* **What you need to do**: The records that follow must be reproduced in full, exactly as written.

* **Data records**:

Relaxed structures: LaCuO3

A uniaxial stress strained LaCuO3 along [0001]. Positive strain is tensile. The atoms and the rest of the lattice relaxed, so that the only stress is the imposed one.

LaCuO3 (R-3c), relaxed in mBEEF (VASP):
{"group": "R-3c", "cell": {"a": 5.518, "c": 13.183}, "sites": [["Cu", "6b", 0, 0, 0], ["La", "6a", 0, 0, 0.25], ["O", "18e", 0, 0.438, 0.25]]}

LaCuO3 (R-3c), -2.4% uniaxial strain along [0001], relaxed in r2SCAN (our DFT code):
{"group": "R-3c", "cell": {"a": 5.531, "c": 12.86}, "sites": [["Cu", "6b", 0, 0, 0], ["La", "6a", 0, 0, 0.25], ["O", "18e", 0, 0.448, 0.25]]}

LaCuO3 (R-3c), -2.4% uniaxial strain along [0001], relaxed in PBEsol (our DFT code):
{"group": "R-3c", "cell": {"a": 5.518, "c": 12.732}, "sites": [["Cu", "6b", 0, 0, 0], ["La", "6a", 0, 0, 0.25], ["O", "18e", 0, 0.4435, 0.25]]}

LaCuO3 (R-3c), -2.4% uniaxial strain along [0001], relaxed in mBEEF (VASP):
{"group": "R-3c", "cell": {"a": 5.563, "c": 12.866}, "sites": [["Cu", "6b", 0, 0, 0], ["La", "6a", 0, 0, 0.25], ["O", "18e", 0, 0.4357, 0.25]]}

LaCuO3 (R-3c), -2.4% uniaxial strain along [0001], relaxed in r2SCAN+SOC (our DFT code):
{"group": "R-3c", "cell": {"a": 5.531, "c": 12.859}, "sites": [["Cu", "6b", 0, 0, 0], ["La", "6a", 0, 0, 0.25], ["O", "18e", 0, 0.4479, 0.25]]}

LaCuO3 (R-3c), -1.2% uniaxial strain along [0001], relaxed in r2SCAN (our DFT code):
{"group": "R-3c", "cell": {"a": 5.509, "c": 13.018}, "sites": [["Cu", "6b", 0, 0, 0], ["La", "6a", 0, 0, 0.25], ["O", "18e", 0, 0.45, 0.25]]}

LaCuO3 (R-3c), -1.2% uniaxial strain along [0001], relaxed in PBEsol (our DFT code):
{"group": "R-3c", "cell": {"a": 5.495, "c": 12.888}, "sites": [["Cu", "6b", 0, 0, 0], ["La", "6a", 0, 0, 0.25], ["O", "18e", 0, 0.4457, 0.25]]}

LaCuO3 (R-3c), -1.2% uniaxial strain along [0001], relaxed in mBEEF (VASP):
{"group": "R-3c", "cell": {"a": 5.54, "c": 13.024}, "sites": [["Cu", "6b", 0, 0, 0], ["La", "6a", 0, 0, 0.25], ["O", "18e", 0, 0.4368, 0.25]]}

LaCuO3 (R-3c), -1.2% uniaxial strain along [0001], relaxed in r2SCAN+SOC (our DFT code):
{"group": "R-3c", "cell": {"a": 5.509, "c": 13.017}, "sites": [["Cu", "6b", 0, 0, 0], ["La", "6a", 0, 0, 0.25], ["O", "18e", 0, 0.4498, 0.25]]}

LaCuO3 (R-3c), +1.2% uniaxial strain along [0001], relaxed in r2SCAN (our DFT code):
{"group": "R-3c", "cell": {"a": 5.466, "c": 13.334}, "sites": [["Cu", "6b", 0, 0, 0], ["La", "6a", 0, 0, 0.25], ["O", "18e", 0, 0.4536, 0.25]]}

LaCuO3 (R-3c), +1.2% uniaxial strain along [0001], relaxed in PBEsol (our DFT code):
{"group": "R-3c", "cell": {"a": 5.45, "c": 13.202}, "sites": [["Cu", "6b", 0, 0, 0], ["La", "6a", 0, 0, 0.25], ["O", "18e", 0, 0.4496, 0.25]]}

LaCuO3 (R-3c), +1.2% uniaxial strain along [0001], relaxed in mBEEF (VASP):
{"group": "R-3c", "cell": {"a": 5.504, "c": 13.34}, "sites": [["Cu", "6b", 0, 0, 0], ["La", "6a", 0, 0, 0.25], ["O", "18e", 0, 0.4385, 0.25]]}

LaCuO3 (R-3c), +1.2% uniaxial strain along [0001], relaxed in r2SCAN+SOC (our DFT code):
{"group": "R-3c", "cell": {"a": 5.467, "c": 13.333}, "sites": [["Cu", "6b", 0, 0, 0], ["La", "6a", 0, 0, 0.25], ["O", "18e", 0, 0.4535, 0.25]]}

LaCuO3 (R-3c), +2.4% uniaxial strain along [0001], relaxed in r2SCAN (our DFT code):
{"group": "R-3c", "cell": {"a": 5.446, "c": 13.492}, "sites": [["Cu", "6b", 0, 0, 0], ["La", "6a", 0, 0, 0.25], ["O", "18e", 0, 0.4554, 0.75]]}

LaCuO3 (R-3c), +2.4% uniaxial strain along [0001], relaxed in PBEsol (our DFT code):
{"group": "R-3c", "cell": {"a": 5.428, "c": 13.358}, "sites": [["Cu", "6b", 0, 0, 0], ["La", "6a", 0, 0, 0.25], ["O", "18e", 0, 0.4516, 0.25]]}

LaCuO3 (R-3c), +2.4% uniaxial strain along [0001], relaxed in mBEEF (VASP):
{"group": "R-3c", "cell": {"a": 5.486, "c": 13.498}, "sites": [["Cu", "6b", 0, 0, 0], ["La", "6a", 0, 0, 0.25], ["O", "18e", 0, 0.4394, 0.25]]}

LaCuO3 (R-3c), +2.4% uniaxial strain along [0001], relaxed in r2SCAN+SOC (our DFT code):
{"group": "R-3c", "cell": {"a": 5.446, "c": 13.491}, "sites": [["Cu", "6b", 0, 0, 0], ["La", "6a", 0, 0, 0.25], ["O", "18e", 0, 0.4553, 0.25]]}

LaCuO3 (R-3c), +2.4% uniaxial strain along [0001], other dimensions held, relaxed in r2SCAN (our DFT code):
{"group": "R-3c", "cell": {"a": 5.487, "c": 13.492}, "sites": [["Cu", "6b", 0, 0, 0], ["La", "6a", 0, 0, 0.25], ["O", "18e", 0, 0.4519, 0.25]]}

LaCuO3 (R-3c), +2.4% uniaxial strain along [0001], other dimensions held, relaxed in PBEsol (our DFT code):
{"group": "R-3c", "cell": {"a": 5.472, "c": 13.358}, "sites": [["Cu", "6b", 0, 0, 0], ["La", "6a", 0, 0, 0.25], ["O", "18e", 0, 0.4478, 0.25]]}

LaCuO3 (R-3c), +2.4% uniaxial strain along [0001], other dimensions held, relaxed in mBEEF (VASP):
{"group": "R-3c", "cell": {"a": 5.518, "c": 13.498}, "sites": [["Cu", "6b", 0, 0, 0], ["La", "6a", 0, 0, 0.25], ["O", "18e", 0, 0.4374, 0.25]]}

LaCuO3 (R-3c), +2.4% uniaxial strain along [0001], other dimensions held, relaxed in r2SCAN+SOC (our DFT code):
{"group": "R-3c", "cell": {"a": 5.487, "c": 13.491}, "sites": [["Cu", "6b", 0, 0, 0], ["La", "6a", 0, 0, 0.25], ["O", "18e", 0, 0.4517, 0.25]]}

* **Exercise result**:
Relaxed structures: LaCuO3

A uniaxial stress strained LaCuO3 along [0001]. Positive strain is tensile. The atoms and the rest of the lattice relaxed, so that the only stress is the imposed one.

LaCuO3 (R-3c), relaxed in mBEEF (VASP):
{"group": "R-3c", "cell": {"a": 5.518, "c": 13.183}, "sites": [["Cu", "6b", 0, 0, 0], ["La", "6a", 0, 0, 0.25], ["O", "18e", 0, 0.438, 0.25]]}

LaCuO3 (R-3c), -2.4% uniaxial strain along [0001], relaxed in r2SCAN (our DFT code):
{"group": "R-3c", "cell": {"a": 5.531, "c": 12.86}, "sites": [["Cu", "6b", 0, 0, 0], ["La", "6a", 0, 0, 0.25], ["O", "18e", 0, 0.448, 0.25]]}

LaCuO3 (R-3c), -2.4% uniaxial strain along [0001], relaxed in PBEsol (our DFT code):
{"group": "R-3c", "cell": {"a": 5.518, "c": 12.732}, "sites": [["Cu", "6b", 0, 0, 0], ["La", "6a", 0, 0, 0.25], ["O", "18e", 0, 0.4435, 0.25]]}

LaCuO3 (R-3c), -2.4% uniaxial strain along [0001], relaxed in mBEEF (VASP):
{"group": "R-3c", "cell": {"a": 5.563, "c": 12.866}, "sites": [["Cu", "6b", 0, 0, 0], ["La", "6a", 0, 0, 0.25], ["O", "18e", 0, 0.4357, 0.25]]}

LaCuO3 (R-3c), -2.4% uniaxial strain along [0001], relaxed in r2SCAN+SOC (our DFT code):
{"group": "R-3c", "cell": {"a": 5.531, "c": 12.859}, "sites": [["Cu", "6b", 0, 0, 0], ["La", "6a", 0, 0, 0.25], ["O", "18e", 0, 0.4479, 0.25]]}

LaCuO3 (R-3c), -1.2% uniaxial strain along [0001], relaxed in r2SCAN (our DFT code):
{"group": "R-3c", "cell": {"a": 5.509, "c": 13.018}, "sites": [["Cu", "6b", 0, 0, 0], ["La", "6a", 0, 0, 0.25], ["O", "18e", 0, 0.45, 0.25]]}

LaCuO3 (R-3c), -1.2% uniaxial strain along [0001], relaxed in PBEsol (our DFT code):
{"group": "R-3c", "cell": {"a": 5.495, "c": 12.888}, "sites": [["Cu", "6b", 0, 0, 0], ["La", "6a", 0, 0, 0.25], ["O", "18e", 0, 0.4457, 0.25]]}

LaCuO3 (R-3c), -1.2% uniaxial strain along [0001], relaxed in mBEEF (VASP):
{"group": "R-3c", "cell": {"a": 5.54, "c": 13.024}, "sites": [["Cu", "6b", 0, 0, 0], ["La", "6a", 0, 0, 0.25], ["O", "18e", 0, 0.4368, 0.25]]}

LaCuO3 (R-3c), -1.2% uniaxial strain along [0001], relaxed in r2SCAN+SOC (our DFT code):
{"group": "R-3c", "cell": {"a": 5.509, "c": 13.017}, "sites": [["Cu", "6b", 0, 0, 0], ["La", "6a", 0, 0, 0.25], ["O", "18e", 0, 0.4498, 0.25]]}

LaCuO3 (R-3c), +1.2% uniaxial strain along [0001], relaxed in r2SCAN (our DFT code):
{"group": "R-3c", "cell": {"a": 5.466, "c": 13.334}, "sites": [["Cu", "6b", 0, 0, 0], ["La", "6a", 0, 0, 0.25], ["O", "18e", 0, 0.4536, 0.25]]}

LaCuO3 (R-3c), +1.2% uniaxial strain along [0001], relaxed in PBEsol (our DFT code):
{"group": "R-3c", "cell": {"a": 5.45, "c": 13.202}, "sites": [["Cu", "6b", 0, 0, 0], ["La", "6a", 0, 0, 0.25], ["O", "18e", 0, 0.4496, 0.25]]}

LaCuO3 (R-3c), +1.2% uniaxial strain along [0001], relaxed in mBEEF (VASP):
{"group": "R-3c", "cell": {"a": 5.504, "c": 13.34}, "sites": [["Cu", "6b", 0, 0, 0], ["La", "6a", 0, 0, 0.25], ["O", "18e", 0, 0.4385, 0.25]]}

LaCuO3 (R-3c), +1.2% uniaxial strain along [0001], relaxed in r2SCAN+SOC (our DFT code):
{"group": "R-3c", "cell": {"a": 5.467, "c": 13.333}, "sites": [["Cu", "6b", 0, 0, 0], ["La", "6a", 0, 0, 0.25], ["O", "18e", 0, 0.4535, 0.25]]}

LaCuO3 (R-3c), +2.4% uniaxial strain along [0001], relaxed in r2SCAN (our DFT code):
{"group": "R-3c", "cell": {"a": 5.446, "c": 13.492}, "sites": [["Cu", "6b", 0, 0, 0], ["La", "6a", 0, 0, 0.25], ["O", "18e", 0, 0.4554, 0.75]]}

LaCuO3 (R-3c), +2.4% uniaxial strain along [0001], relaxed in PBEsol (our DFT code):
{"group": "R-3c", "cell": {"a": 5.428, "c": 13.358}, "sites": [["Cu", "6b", 0, 0, 0], ["La", "6a", 0, 0, 0.25], ["O", "18e", 0, 0.4516, 0.25]]}

LaCuO3 (R-3c), +2.4% uniaxial strain along [0001], relaxed in mBEEF (VASP):
{"group": "R-3c", "cell": {"a": 5.486, "c": 13.498}, "sites": [["Cu", "6b", 0, 0, 0], ["La", "6a", 0, 0, 0.25], ["O", "18e", 0, 0.4394, 0.25]]}

LaCuO3 (R-3c), +2.4% uniaxial strain along [0001], relaxed in r2SCAN+SOC (our DFT code):
{"group": "R-3c", "cell": {"a": 5.446, "c": 13.491}, "sites": [["Cu", "6b", 0, 0, 0], ["La", "6a", 0, 0, 0.25], ["O", "18e", 0, 0.4553, 0.25]]}

LaCuO3 (R-3c), +2.4% uniaxial strain along [0001], other dimensions held, relaxed in r2SCAN (our DFT code):
{"group": "R-3c", "cell": {"a": 5.487, "c": 13.492}, "sites": [["Cu", "6b", 0, 0, 0], ["La", "6a", 0, 0, 0.25], ["O", "18e", 0, 0.4519, 0.25]]}

LaCuO3 (R-3c), +2.4% uniaxial strain along [0001], other dimensions held, relaxed in PBEsol (our DFT code):
{"group": "R-3c", "cell": {"a": 5.472, "c": 13.358}, "sites": [["Cu", "6b", 0, 0, 0], ["La", "6a", 0, 0, 0.25], ["O", "18e", 0, 0.4478, 0.25]]}

LaCuO3 (R-3c), +2.4% uniaxial strain along [0001], other dimensions held, relaxed in mBEEF (VASP):
{"group": "R-3c", "cell": {"a": 5.518, "c": 13.498}, "sites": [["Cu", "6b", 0, 0, 0], ["La", "6a", 0, 0, 0.25], ["O", "18e", 0, 0.4374, 0.25]]}

LaCuO3 (R-3c), +2.4% uniaxial strain along [0001], other dimensions held, relaxed in r2SCAN+SOC (our DFT code):
{"group": "R-3c", "cell": {"a": 5.487, "c": 13.491}, "sites": [["Cu", "6b", 0, 0, 0], ["La", "6a", 0, 0, 0.25], ["O", "18e", 0, 0.4517, 0.25]]}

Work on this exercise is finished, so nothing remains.